20 January 2020
‘Forecasting is very difficult, especially when it involves the future’
You, me and most people take forecasts with a pinch of salt. Why? Because forecasts are generally wrong. Moreover, we are more honed to listen harder to negative than positive forecasts. Furthermore, listening to forecasts tends not to be too good for your wealth. Caution is the watch word. Even the UK’s financial regulator, the FCA, has recently warned that people often get hit by holding too much cash over the longer term.
However, if we don’t forecast the future and we don’t listen to other people’s forecasts, how can we invest money in shares and expect to get a good return?
Well investing is not about crystal balls and forecasts, it’s really about trends. The difference may be subtle, but it is important when it comes to investing. Forecasting is a technique that uses historical data as inputs to make informed estimates that are predictive in determining the direction of future trends. Trends are just changing in behaviour, consumption etc that have an observable direction.
The reason then for investing is not to spot the change in direction of trends, which forecasting tries to do, but to invest with the trend. While trends do change direction, they tend to do so slowly. The direction of a trend tends to go on for a long while. Avid readers of this newsletter may not be surprised to know that we have an investment saying when we are discussing trends … “it is usually earlier than you think”.
As a young man I had an early experience of this. While working in Australia I tasted my first cappuccino, and I loved it. Here was a business idea I could bring back to the UK and make my fortune. On my return a year later almost opposite my office was a brand-new Costa Coffee. Damn I thought, too late. The year …1991. I didn’t realise I didn’t have to be first or even second, I just needed to be part of the trend.
So, for MVAM investing means researching and looking for confirmations that the trend remains intact.
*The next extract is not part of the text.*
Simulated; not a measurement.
{"formula": "Li8CeS6", "space_group": "R-3", "property": "relaxed structure and formation energy", "method": {"name": "r²SCAN", "program": "dft", "known_error": "On compounds other than oxides and halides in our tests, it missed measured formation enthalpies by 0.06 eV per atom and volumes by 1.6% on average. Its competing phases and elements may have used any of our builds. Put on one zero, their energies agreed within 0.13 meV per atom in nine of ten, but about one magnetic run in fifty ended in another state."}, "notes": ["A learned potential took the relaxation's first steps, and DFT finished it. No distortion of lower symmetry was looked for, except any that an order of spins or orbitals brings, so the crystal may be unstable against one.", "The hull is built from a list of measured and predicted phases of these elements, in the same method. Most of those were relaxed by a learned potential and then loosely by DFT, which in a few left the potential's cell as it was.", "A label such as Li1 counts that element's sites, in the structure's order.", "The formation energy is relative to bcc Li, fcc Ce and orthorhombic S₈.", "Our list of phases has no other structure of this formula, so none was compared.", "r²SCAN leaves the 4f electron of trivalent Ce at the Fermi level, which can make an insulator a metal. A partly filled 4f shell has several states in r²SCAN, and a calculation can end in one that is up to 0.1 eV per atom above the lowest.", "The gap in r²SCAN is typically 20 to 30% too narrow, by our tests."], "caution": "Some of these results are doubtful; see the notes after them.", "values": {"formation_energy_eV_per_atom": -1.612, "energy_above_hull_meV_per_atom": 9, "cohesive_energy_eV_per_atom": 3.9, "band_gap_eV": 1.52, "gap_is_direct": true, "least_direct_gap_eV": 1.52, "density_g_per_cm3": 2.46, "volume_Å3_per_atom": 17.44, "magnetic_order": "none", "dimensions_of_bonding": 3, "is_polar": false, "nearest_neighbours_Å": {"Li–S": 2.39, "Ce–S": 2.72}, "neighbours": {"Li1": "6 S (3 at 2.73 and 3 at 2.87 Å) [LiS₆ octahedron]", "Li2": "4 S at 2.39 to 2.48 Å [LiS₄ tetrahedron, angles 104 to 115°]", "Ce": "6 S at 2.72 Å [CeS₆ octahedron]", "S": "6 Li at 2.39 to 2.87 Å and 1 Ce at 2.72 Å"}, "shortest_distances_of_other_pairs_Å": {"Li–Li": 2.83, "Li–Ce": 3.36}, "lowest_mixture_of_other_formulas": [{"formula": "Li2S", "space_group": "Fm-3m", "share_of_atoms": 0.8, "formation_energy_eV_per_atom": -1.511, "structure_is_from": "the Materials Project"}, {"formula": "Ce3S5", "space_group": "Pnma", "share_of_atoms": 0.133, "formation_energy_eV_per_atom": -2.314, "structure_is_by_analogy": true}, {"formula": "CeS3", "space_group": "P2_1/m", "share_of_atoms": 0.067, "formation_energy_eV_per_atom": -1.567, "structure_is_by_analogy": true}], "energy_above_that_mixture_meV_per_atom": 9}, "structure": {"cell": {"a": 6.846, "c": 19.334}, "sites": [["Li", "6c", 0, 0, 0.3376], ["Li", "18f", 0.0079, 0.351, 0.8769], ["Ce", "3a", 0, 0, 0], ["S", "18f", 0.0052, 0.3268, 0.0817]], "relaxed_in": "r²SCAN", "before_relaxation": {"source": "a calculated one from the Alexandria database", "space_group": "R-3", "cell": {"a": 6.872, "c": 19.363}, "sites": [["Li", "6c", 0, 0, 0.3374], ["Li", "18f", 0.0075, 0.3502, 0.877], ["Ce", "3a", 0, 0, 0], ["S", "18f", 0.0052, 0.327, 0.0814]]}}, "notes_on_the_results": {"notes": ["Through its 6 S, Li1 shares edges with 9 Li and 3 Ce, and corners with 12 Li (Li–S–Li 123 to 165°). Through its 4 S, Li2 shares edges with 5 Li and 1 Ce, and corners with 10 Li (Li–S–Li 104 to 165°) and 2 Ce. Through its 6 S, Ce shares edges with 12 Li, and corners with 12 Li.", "The relaxed crystal is itself among the listed phases, one from Alexandria.", "No moments survive from a start with parallel spins.", "The band gap is direct, at a point near k = (0.13, −0.12, 0.02). The conduction bands are as low at the zone-boundary point k = (0, 0.5, 1), to within 0.01 eV. Here k is in the reciprocal axes of the conventional cell.", "Its Ce comes out tetravalent, with no moment, which is doubtful in a compound without N, O, F or Cl: in our tests Ce was trivalent in all 30 such compounds that had a gap and a measured structure, though most of their formulas ask for that. So the real crystal, if it exists, may have moments on Ce, and then a narrower gap or none, whatever the method's usual error."]}, "run_times": {"relaxation_and_ground_state": ["The learned potential PET-MAD, first guess at the structure, which DFT may not use (15 atoms): 14 s on 4 vCPUs (Intel Xeon).", "r²SCAN single point, 2 runs (15 atoms): 8 s (196 k-points) and 9 s (50 k-points, spin-polarised) on 4 vCPUs (AMD EPYC).", "r²SCAN relaxation (15 atoms, 50 k-points, 5 steps): 5 s on 16 vCPUs (AMD EPYC).", "r²SCAN single point with band energies, 3 runs (15 atoms, 50 k-points): from 7 s (bands at 15 k-points) to 8 s (bands at 41 k-points) on 4 vCPUs (AMD EPYC), summing to 22 s.", "r²SCAN single point with band energies (15 atoms, 50 k-points, bands at 54 k-points): 7 s on 16 vCPUs (AMD EPYC).", "Together these used 6.7 vCPU-minutes."]}}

Below are three headlines from one FT over Christmas that were within three pages of each other.
1. Japan’s indigenous population set to start falling by 1 person per minute
2. Swiss ice masses have contracted 2% this year
3. Have we reached peak meat. US and European beef and pork consumption stalls
The first two are the results of trends set in motion decades ago and should come as no surprise. But it suggests Japanese food retailers may not be an area we particularly want to invest in. The third arguably is the start of the change of a trend. Again, we don’t have to forecast what will happen in the future we just have to be wary of investing in the local butchers or funnily enough seed companies.
So, as we start the new decade the forecasts for the next ten years look somewhat bleak, there is plenty to worry about after all. But think how bright those forecasts were in 2000, or indeed how downbeat they were in 2010. Neither proved correct but the world kept warming, the Japanese kept getting older and there kept on being more and more coffee shops on the high streets of the world…. Trends remain friends over the long term.